Posted Dec 18, 2014 by Martin Armstrong
President Barack Obama intends to sign a bill that would hammer even new sanctions on Russia and provide weapons to Ukraine. The legislation would impose sanctions on Russian defense companies tied to unrest in Ukraine. White House spokesman Josh Earnest said Obama “does intend to sign” the bill despite some concerns about the legislation. Separately, Jason Furman, chairman of Obama’s Council of Economic Advisers, told reporters Russia’s economic problems are of its “own making” but downplayed their effect on the U.S. economy. Clearly, Furman is unfamiliar with international economics for he cannot see that this is a worldwide crash in emerging markets.
The Pimco fund for emerging markets held Russian government and corporate bonds in the amount of 800 million US dollars. The fund has lost nine percent of its value on the last Monday alone. The sanctions against Russia have impacted almost every sector including manufacture and agriculture.

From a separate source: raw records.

Relaxed structures from a DFT study of cyclo[CCH(O)CH2CH2CCHCHCH] adsorbed on Rh(111)

They can include metastable forms and reference structures, such as a clean host or a free molecule. Learned potentials proposed many of the starting structures, and made any amorphous part.

A slab (C8H8ORh64), relaxed in rev-vdW-DF2 with the first 32 atoms held:
81
Lattice="10.7803 0 0 -5.3901 9.336 0 0 0 25" pbc="T T F"
Rh 0 1.556 6
Rh 2.695 1.556 6
Rh 5.39 1.556 6
Rh 8.085 1.556 6
Rh -1.347 3.89 6
Rh 1.347 3.89 6
Rh 4.043 3.89 6
Rh 6.738 3.89 6
Rh -2.695 6.224 6
Rh 0 6.224 6
Rh 2.695 6.224 6
Rh 5.39 6.224 6
Rh -4.043 8.558 6
Rh -1.348 8.558 6
Rh 1.348 8.558 6
Rh 4.043 8.558 6
Rh 1.347 0.778 8.2
Rh 4.043 0.778 8.2
Rh 6.738 0.778 8.2
Rh 9.433 0.778 8.2
Rh 0 3.112 8.2
Rh 2.695 3.112 8.2
Rh 5.39 3.112 8.2
Rh 8.085 3.112 8.2
Rh -1.347 5.446 8.2
Rh 1.347 5.446 8.2
Rh 4.043 5.446 8.2
Rh 6.738 5.446 8.2
Rh -2.695 7.78 8.2
Rh 0 7.78 8.2
Rh 2.695 7.78 8.2
Rh 5.39 7.78 8.2
Rh 2.691 0.006 10.36
Rh 5.399 0.01 10.363
Rh 8.087 0.002 10.369
Rh 1.345 2.339 10.36
Rh 6.737 2.341 10.365
Rh 9.424 2.339 10.363
Rh 4.045 2.368 10.391
Rh -2.706 4.688 10.388
Rh -0.002 4.673 10.364
Rh 2.708 4.68 10.38
Rh 5.389 4.67 10.362
Rh -4.033 6.995 10.386
Rh -1.351 7.004 10.377
Rh 1.363 7.003 10.372
Rh 4.043 7.008 10.36
Rh 5.382 9.323 10.371
Rh -0.016 1.559 12.526
Rh 2.689 1.556 12.525
Rh 5.394 1.55 12.526
Rh 8.084 1.556 12.538
Rh -1.345 3.873 12.532
Rh 1.301 3.863 12.523
Rh -0.006 6.23 12.522
Rh -4.016 8.601 12.524
Rh -1.335 8.583 12.519
Rh 1.335 8.576 12.526
Rh 6.736 3.909 12.617
Rh -2.667 6.239 12.612
Rh 2.633 6.22 12.584
Rh 5.429 6.253 12.636
Rh 3.992 3.864 12.654
Rh 4.051 8.535 12.661
C 5.965 4.983 14.171
C 4.549 7.269 14.197
C 4.737 4.297 14.607
O -2.775 6.256 14.585
C 3.368 6.448 14.552
C 3.497 5.012 14.728
H -4.518 8.419 14.869
H 4.831 3.369 15.187
H 2.664 4.498 15.217
C 6.902 5.615 15.177
H 2.579 6.923 15.156
C 5.47 7.765 15.292
H 7.284 4.803 15.839
H 4.895 8.399 15.994
C 6.134 6.617 16.075
H 5.375 6.06 16.65
H -3.928 7.04 16.795

A slab (C8H8ORh64), relaxed in rev-vdW-DF2 with the first 32 atoms held:
81
Lattice="10.7803 0 0 -5.3901 9.336 0 0 0 25" pbc="T T F"
Rh 0 1.556 6
Rh 2.695 1.556 6
Rh 5.39 1.556 6
Rh 8.085 1.556 6
Rh -1.347 3.89 6
Rh 1.347 3.89 6
Rh 4.043 3.89 6
Rh 6.738 3.89 6
Rh -2.695 6.224 6
Rh 0 6.224 6
Rh 2.695 6.224 6
Rh 5.39 6.224 6
Rh -4.043 8.558 6
Rh -1.348 8.558 6
Rh 1.348 8.558 6
Rh 4.043 8.558 6
Rh 1.347 0.778 8.2
Rh 4.043 0.778 8.2
Rh 6.738 0.778 8.2
Rh 9.433 0.778 8.2
Rh 0 3.112 8.2
Rh 2.695 3.112 8.2
Rh 5.39 3.112 8.2
Rh 8.085 3.112 8.2
Rh -1.347 5.446 8.2
Rh 1.347 5.446 8.2
Rh 4.043 5.446 8.2
Rh 6.738 5.446 8.2
Rh -2.695 7.78 8.2
Rh 0 7.78 8.2
Rh 2.695 7.78 8.2
Rh 5.39 7.78 8.2
Rh 1.35 2.331 10.364
Rh 4.052 2.315 10.392
Rh 6.718 2.321 10.395
Rh 9.421 2.333 10.362
Rh -0.007 4.684 10.375
Rh 2.684 4.673 10.361
Rh 5.387 4.672 10.36
Rh 8.081 4.668 10.36
Rh -4.032 7.007 10.382
Rh -1.352 7.005 10.366
Rh 1.321 7.003 10.381
Rh 4.034 7.005 10.369
Rh -2.703 9.328 10.366
Rh 0.005 9.333 10.368
Rh 2.69 9.332 10.367
Rh 5.388 9.331 10.371
Rh -0.009 1.548 12.527
Rh 8.099 1.547 12.53
Rh 2.657 1.607 12.529
Rh -1.355 3.851 12.511
Rh 1.332 3.895 12.527
Rh 4.024 3.925 12.523
Rh 6.733 3.907 12.517
Rh 2.691 6.227 12.531
Rh 5.356 6.228 12.528
Rh 4.04 8.554 12.538
Rh 5.383 1.615 12.608
Rh -2.729 6.2 12.578
Rh -1.359 8.597 12.644
Rh 1.32 8.572 12.612
Rh -0.022 6.182 12.679
Rh -4.017 8.56 12.681
C -2.653 8.313 14.214
C 0.026 8.454 14.179
O 5.291 1.522 14.578
C -2.503 6.877 14.557
C 0.043 7.056 14.633
C -1.172 6.301 14.736
H 2.548 1.029 14.893
C 5.325 0.25 15.177
H -1.124 5.327 15.232
H -3.292 6.415 15.17
H 0.91 6.697 15.203
C 2.751 0.022 15.312
H 6.226 0.197 15.834
H -3.462 9.15 16.021
C 4.084 0.061 16.084
H -1.174 8.467 16.662
H 4.059 0.897 16.8
Relaxed structures: SiP2

In SiP2, every Si atom was replaced by C or Sn. Each began in the structure of SiP2, and the atoms and the lattice relaxed within its symmetry.

SiP2 (Pa-3), relaxed in revTPSS (VASP):
{"group": "Pa-3", "cell": {"a": 5.69}, "sites": [["P", "8c", 0.1098, 0.6098, 0.8902], ["Si", "4a", 0, 0, 0]]}

SiP2 (Pa-3), relaxed in PBE+D3(BJ) (CP2K):
{"group": "Pa-3", "cell": {"a": 5.674}, "sites": [["P", "8c", 0.1098, 0.6098, 0.8902], ["Si", "4a", 0, 0, 0]]}

CP2 (Pa-3), unstable to distortion according to a learned potential, relaxed in PBEsol (VASP):
{"group": "Pa-3", "cell": {"a": 5.175}, "sites": [["C", "4a", 0, 0, 0], ["P", "8c", 0.1241, 0.6241, 0.8759]]}

CP2 (Pa-3), unstable to distortion according to a learned potential, relaxed in revTPSS (VASP):
{"group": "Pa-3", "cell": {"a": 5.194}, "sites": [["C", "4a", 0, 0, 0], ["P", "8c", 0.1235, 0.6235, 0.8765]]}

CP2 (Pa-3), unstable to distortion according to a learned potential, relaxed in PBE+D3(BJ) (CP2K):
{"group": "Pa-3", "cell": {"a": 5.188}, "sites": [["C", "4a", 0, 0, 0], ["P", "8c", 0.1235, 0.6235, 0.8765]]}

SnP2 (Pa-3), relaxed in revTPSS (VASP):
{"group": "Pa-3", "cell": {"a": 6.31}, "sites": [["P", "8c", 0.0983, 0.5983, 0.9017], ["Sn", "4a", 0, 0, 0]]}

SnP2 (Pa-3), relaxed in PBE+D3(BJ) (CP2K):
{"group": "Pa-3", "cell": {"a": 6.337}, "sites": [["P", "8c", 0.0977, 0.5977, 0.9023], ["Sn", "4a", 0, 0, 0]]}

Relaxed structures: BAs

The crystal structure of BAs was changed from zinc blende to wurtzite, rocksalt or NiAs type. The composition was held, and the atoms and the lattice relaxed within each structure's symmetry.

BAs (F-43m), relaxed in MS-PBEl (VASP):
{"group": "F-43m", "cell": {"a": 4.805}, "sites": [["As", "4c", 0.25, 0.25, 0.25], ["B", "4a", 0, 0, 0]]}

BAs (P63mc), relaxed in MS-PBEl (VASP):
{"group": "P6_3mc", "cell": {"a": 3.382, "c": 5.595}, "sites": [["As", "2b", "1/3", "2/3", 0.3752], ["B", "2b", "1/3", "2/3", 0.0008]]}

BAs (Fm-3m), unstable to distortion according to a learned potential, relaxed in r2SCAN (our DFT code):
{"group": "Fm-3m", "cell": {"a": 4.6}, "sites": [["As", "4b", 0, 0, 0.5], ["B", "4a", 0, 0, 0]]}

BAs (Fm-3m), unstable to distortion according to a learned potential, relaxed in LDA (VASP):
{"group": "Fm-3m", "cell": {"a": 4.551}, "sites": [["As", "4b", 0, 0, 0.5], ["B", "4a", 0, 0, 0]]}

BAs (Fm-3m), unstable to distortion according to a learned potential, relaxed in MS-PBEl (VASP):
{"group": "Fm-3m", "cell": {"a": 4.587}, "sites": [["As", "4b", 0, 0, 0.5], ["B", "4a", 0, 0, 0]]}

BAs (P63/mmc), unstable to distortion according to a learned potential, relaxed in r2SCAN (our DFT code):
{"group": "P6_3/mmc", "cell": {"a": 3.252, "c": 5.436}, "sites": [["As", "2c", "1/3", "2/3", 0.25], ["B", "2a", 0, 0, 0]]}

BAs (P63/mmc), unstable to distortion according to a learned potential, relaxed in PBEsol (Quantum ESPRESSO):
{"group": "P6_3/mmc", "cell": {"a": 3.231, "c": 5.418}, "sites": [["As", "2c", "1/3", "2/3", 0.25], ["B", "2a", 0, 0, 0]]}

BAs (P63/mmc), unstable to distortion according to a learned potential, relaxed in LDA (VASP):
{"group": "P6_3/mmc", "cell": {"a": 3.193, "c": 5.445}, "sites": [["As", "2c", "1/3", "2/3", 0.25], ["B", "2a", 0, 0, 0]]}

BAs (P63/mmc), unstable to distortion according to a learned potential, relaxed in MS-PBEl (VASP):
{"group": "P6_3/mmc", "cell": {"a": 3.242, "c": 5.415}, "sites": [["As", "2c", "1/3", "2/3", 0.25], ["B", "2a", 0, 0, 0]]}
Relaxed structures: PtCuAl4

Films of PtCuAl4 with (100) faces were cut to different thicknesses. Each has the bulk's composition, and bare surfaces. The in-plane lattice was held at the bulk's, and all atoms relaxed.

The (100) surface of PtCuAl4 (I422), 6.1 Å film, relaxed in PBE (GPAW):
12
Lattice="6.1351 0 0 0 5.0205 0 0 0 17.9751" pbc="T T F"
Al 5.11 0.929 6.551
Al 1.025 4.092 6.551
Cu 3.068 2.51 7.264
Pt 3.068 0 7.646
Al 1.001 1.327 8.332
Al 5.134 3.694 8.332
Al 4.068 1.184 9.643
Al 2.067 3.837 9.643
Pt 0 2.51 10.329
Cu 0 0 10.711
Al 2.042 1.582 11.424
Al 4.093 3.439 11.424

The (100) surface of PtCuAl4 (I422), 9.2 Å film, relaxed in PBE (GPAW):
18
Lattice="6.1351 0 0 0 5.0205 0 0 0 21.0379" pbc="T T F"
Al 5.124 1.026 6.702
Al 1.011 3.994 6.702
Cu 3.068 2.51 7.397
Pt 3.068 0 7.643
Al 1.033 1.341 8.421
Al 5.102 3.68 8.421
Al 4.049 1.271 9.621
Al 2.087 3.75 9.621
Cu 0 0 10.519
Pt 0 2.51 10.519
Al 2.087 1.271 11.417
Al 4.049 3.75 11.417
Al 5.102 1.341 12.617
Al 1.033 3.68 12.617
Pt 3.068 0 13.395
Cu 3.068 2.51 13.641
Al 1.011 1.026 14.336
Al 5.124 3.994 14.336

The (100) surface of PtCuAl4 (I422), 12.3 Å film, relaxed in PBE (GPAW):
24
Lattice="6.1351 0 0 0 5.0205 0 0 0 24.1008" pbc="T T F"
Al 5.139 1 6.667
Al 0.996 4.02 6.667
Cu 3.068 2.51 7.392
Pt 3.068 0 7.602
Al 1.03 1.337 8.429
Al 5.105 3.684 8.429
Al 4.038 1.259 9.605
Al 2.097 3.762 9.605
Pt 0 2.51 10.532
Cu 0 0 10.557
Al 2.09 1.231 11.464
Al 4.045 3.789 11.464
Al 5.157 1.279 12.637
Al 0.978 3.741 12.637
Cu 3.068 2.51 13.544
Pt 3.068 0 13.569
Al 0.971 1.251 14.496
Al 5.164 3.769 14.496
Al 4.098 1.173 15.671
Al 2.038 3.847 15.671
Pt 0 2.51 16.499
Cu 0 0 16.709
Al 2.071 1.51 17.434
Al 4.064 3.51 17.434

Even in Europe, the Russian Crisis is hitting European companies in all industries. The petroleum giant BP and Even BP-rival Royal Dutch Shell are involved in Russian projects. Then there were a European companies manufacturing cloths and leather jackets for the Russian market that have had the rug pulled out from beneath them first with the sanctions and now with the collapse in the ruble. European famers have been wiped out by the Russian sanctions.